Files
keystone/docs/implementation-spec.md

20 KiB

Keystone Implementation Spec

1. Product Scope

Keystone is a Laravel Forge-like deployment platform that runs applications and services with Docker. The v1 product is intentionally narrow:

  • Laravel is the only first-class application framework.
  • Application containers use a Keystone-managed Dockerfile based on serversideup/php with FrankenPHP.
  • Services are explicitly coded drivers, not arbitrary Docker images.
  • v1 is agentless and executes operations over SSH.
  • Docker Compose is used as the generated runtime artifact.
  • Caddy 2 is the default and only gateway for v1.
  • The Keystone database is the source of truth. Server files are generated artifacts.

V1 should make the simple path robust before adding generic Docker support, distributed agents, HA databases, edge routing, or additional frameworks.

2. Core Domain Model

Organisation

Owns users, providers, registries, applications, servers, services, and environments.

Application

A source-code project. In v1, first-class applications are Laravel repositories.

Recommended fields:

  • organisation_id
  • name
  • repository_url
  • repository_type
  • default_branch
  • deploy_key_public
  • deploy_key_private encrypted
  • deploy_key_fingerprint
  • deploy_key_installed_at nullable

Environment

The primary application deployment unit. An application has environments such as production, staging, or dev.
====
• [Tasks and exercises]
1 – Answer the following questions from the Keystone specification above.
(a) What is the default and only gateway for v1?
(b) Which recommended application field is marked as encrypted?
(c) Which three examples of environments are given?
2 – State whether each statement agrees with the Keystone specification, giving yes or no and quoting the deciding words.
(a) In v1, operations are executed over SSH without agents.
(b) Server files are the source of truth.
(c) Keystone v1 has more than one first-class application framework.

• [Data extracts]
====
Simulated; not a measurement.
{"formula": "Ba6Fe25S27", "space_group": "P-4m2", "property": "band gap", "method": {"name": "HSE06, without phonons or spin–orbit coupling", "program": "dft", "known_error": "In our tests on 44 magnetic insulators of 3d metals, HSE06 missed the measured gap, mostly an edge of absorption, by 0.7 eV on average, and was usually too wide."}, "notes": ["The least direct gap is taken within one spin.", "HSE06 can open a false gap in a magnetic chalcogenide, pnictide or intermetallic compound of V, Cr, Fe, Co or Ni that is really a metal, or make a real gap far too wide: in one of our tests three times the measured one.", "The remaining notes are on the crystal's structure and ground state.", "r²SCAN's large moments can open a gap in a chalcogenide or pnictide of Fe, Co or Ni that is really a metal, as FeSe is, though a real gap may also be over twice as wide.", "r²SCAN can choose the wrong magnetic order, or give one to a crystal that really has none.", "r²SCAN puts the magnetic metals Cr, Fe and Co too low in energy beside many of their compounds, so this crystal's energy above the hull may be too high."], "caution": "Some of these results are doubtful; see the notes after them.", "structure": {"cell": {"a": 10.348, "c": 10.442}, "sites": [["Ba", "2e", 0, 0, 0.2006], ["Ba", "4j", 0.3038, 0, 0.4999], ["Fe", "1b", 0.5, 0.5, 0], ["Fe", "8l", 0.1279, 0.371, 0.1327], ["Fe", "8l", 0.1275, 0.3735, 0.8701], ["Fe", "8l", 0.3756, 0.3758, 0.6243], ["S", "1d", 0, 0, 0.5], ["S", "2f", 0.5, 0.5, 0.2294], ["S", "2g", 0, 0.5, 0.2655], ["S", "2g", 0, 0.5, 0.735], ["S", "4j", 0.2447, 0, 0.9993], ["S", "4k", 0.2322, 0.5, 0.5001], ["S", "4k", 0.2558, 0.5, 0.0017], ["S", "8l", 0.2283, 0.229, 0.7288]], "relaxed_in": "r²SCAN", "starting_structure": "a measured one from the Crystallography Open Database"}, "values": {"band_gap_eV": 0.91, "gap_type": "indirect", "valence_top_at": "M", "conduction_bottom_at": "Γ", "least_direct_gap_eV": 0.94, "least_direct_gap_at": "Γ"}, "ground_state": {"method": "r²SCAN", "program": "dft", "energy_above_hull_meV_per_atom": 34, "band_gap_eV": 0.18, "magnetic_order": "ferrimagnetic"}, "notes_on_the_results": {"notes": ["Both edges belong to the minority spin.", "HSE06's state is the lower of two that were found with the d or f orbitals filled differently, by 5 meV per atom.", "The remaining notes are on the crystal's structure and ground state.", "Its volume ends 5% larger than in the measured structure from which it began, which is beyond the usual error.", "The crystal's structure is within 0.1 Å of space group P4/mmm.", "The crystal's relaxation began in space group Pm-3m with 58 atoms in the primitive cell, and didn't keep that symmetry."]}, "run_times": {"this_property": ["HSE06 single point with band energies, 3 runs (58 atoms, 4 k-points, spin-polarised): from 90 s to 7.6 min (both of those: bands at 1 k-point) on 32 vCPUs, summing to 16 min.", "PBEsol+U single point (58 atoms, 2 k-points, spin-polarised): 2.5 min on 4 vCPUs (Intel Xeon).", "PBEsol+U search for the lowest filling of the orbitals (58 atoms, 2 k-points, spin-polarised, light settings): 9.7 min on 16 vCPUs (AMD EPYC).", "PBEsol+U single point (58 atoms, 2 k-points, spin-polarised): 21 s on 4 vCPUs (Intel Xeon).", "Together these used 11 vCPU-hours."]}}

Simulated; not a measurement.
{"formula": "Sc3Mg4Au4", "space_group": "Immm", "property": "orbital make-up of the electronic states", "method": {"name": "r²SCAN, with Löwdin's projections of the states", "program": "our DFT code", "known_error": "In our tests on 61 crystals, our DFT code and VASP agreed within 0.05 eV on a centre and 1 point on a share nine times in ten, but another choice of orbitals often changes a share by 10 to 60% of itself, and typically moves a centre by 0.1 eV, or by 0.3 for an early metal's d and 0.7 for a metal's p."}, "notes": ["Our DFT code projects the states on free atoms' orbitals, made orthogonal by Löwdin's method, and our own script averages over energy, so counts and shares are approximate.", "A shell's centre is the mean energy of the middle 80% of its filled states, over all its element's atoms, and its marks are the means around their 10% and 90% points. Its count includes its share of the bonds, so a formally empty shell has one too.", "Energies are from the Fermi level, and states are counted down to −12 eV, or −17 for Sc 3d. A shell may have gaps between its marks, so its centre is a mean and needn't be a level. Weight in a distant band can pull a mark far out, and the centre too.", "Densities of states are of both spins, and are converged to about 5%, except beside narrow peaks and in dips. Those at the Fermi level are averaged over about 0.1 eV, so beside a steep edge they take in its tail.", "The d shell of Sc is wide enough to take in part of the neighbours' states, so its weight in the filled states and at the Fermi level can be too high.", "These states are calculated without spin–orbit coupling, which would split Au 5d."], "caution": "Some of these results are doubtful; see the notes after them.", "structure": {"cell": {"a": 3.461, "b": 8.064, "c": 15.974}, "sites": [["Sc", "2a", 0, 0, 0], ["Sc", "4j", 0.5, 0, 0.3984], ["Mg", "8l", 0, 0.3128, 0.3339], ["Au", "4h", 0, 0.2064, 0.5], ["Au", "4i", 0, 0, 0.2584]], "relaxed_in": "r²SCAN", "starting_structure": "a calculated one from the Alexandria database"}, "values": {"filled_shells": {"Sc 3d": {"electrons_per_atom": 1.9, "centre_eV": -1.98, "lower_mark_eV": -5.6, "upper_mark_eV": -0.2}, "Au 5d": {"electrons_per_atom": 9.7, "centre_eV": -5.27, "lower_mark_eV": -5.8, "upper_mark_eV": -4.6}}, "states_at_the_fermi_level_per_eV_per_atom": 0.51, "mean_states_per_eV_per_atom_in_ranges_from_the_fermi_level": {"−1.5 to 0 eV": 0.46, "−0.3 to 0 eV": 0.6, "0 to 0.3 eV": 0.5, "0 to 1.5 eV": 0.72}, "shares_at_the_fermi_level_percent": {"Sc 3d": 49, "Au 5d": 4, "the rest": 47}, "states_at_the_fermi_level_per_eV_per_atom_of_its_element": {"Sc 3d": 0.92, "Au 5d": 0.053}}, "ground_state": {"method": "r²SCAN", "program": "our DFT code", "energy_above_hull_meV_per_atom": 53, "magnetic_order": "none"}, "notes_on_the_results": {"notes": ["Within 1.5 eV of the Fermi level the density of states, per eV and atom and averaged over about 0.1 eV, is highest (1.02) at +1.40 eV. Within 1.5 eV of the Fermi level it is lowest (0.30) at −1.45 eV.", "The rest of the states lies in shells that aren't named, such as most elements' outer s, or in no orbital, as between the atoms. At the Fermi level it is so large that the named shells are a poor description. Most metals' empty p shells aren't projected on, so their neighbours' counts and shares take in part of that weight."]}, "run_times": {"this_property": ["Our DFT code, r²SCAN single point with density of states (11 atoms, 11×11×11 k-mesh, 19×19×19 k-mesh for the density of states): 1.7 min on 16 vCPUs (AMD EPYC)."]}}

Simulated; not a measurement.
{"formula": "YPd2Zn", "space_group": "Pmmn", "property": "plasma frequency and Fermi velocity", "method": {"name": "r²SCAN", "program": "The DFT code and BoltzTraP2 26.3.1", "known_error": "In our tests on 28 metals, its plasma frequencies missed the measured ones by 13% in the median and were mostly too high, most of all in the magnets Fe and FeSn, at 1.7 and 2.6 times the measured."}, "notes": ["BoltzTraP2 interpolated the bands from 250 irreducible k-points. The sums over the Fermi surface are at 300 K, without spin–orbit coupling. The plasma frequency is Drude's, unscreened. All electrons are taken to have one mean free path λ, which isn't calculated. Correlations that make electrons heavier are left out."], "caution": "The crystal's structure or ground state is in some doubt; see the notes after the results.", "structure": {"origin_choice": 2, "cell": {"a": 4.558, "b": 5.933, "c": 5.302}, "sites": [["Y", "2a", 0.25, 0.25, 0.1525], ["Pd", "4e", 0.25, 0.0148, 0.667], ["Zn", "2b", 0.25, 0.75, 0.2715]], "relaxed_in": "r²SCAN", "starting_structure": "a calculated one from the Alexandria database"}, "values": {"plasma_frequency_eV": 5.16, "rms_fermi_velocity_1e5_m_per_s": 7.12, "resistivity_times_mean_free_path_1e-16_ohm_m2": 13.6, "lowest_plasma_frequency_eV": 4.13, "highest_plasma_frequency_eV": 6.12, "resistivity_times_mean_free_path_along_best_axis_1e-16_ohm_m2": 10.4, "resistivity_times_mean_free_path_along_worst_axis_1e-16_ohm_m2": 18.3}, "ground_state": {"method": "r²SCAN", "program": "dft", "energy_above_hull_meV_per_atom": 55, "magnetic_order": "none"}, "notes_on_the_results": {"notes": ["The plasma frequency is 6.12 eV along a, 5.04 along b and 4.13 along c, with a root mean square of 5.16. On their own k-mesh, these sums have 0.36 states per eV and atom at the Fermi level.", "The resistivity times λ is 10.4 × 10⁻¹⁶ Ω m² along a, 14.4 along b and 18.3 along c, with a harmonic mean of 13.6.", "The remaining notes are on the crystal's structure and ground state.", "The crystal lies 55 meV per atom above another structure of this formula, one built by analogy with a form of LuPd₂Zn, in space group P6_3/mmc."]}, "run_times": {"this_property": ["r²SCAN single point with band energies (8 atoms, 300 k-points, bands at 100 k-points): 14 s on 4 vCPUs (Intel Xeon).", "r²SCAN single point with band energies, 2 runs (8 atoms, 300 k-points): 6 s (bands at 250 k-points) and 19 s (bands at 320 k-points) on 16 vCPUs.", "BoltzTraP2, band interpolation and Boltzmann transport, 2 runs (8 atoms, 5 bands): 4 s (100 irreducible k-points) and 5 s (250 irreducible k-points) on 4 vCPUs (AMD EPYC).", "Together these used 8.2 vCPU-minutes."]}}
====
• [Solutions]
1 –
(a) Caddy 2.
(b) deploy_key_private.
(c) Production, staging, and dev.

2 –
(a) Yes: "v1 is agentless and executes operations over SSH."
(b) No: "The Keystone database is the source of truth. Server files are generated artifacts."
(c) No: "Laravel is the only first-class application framework."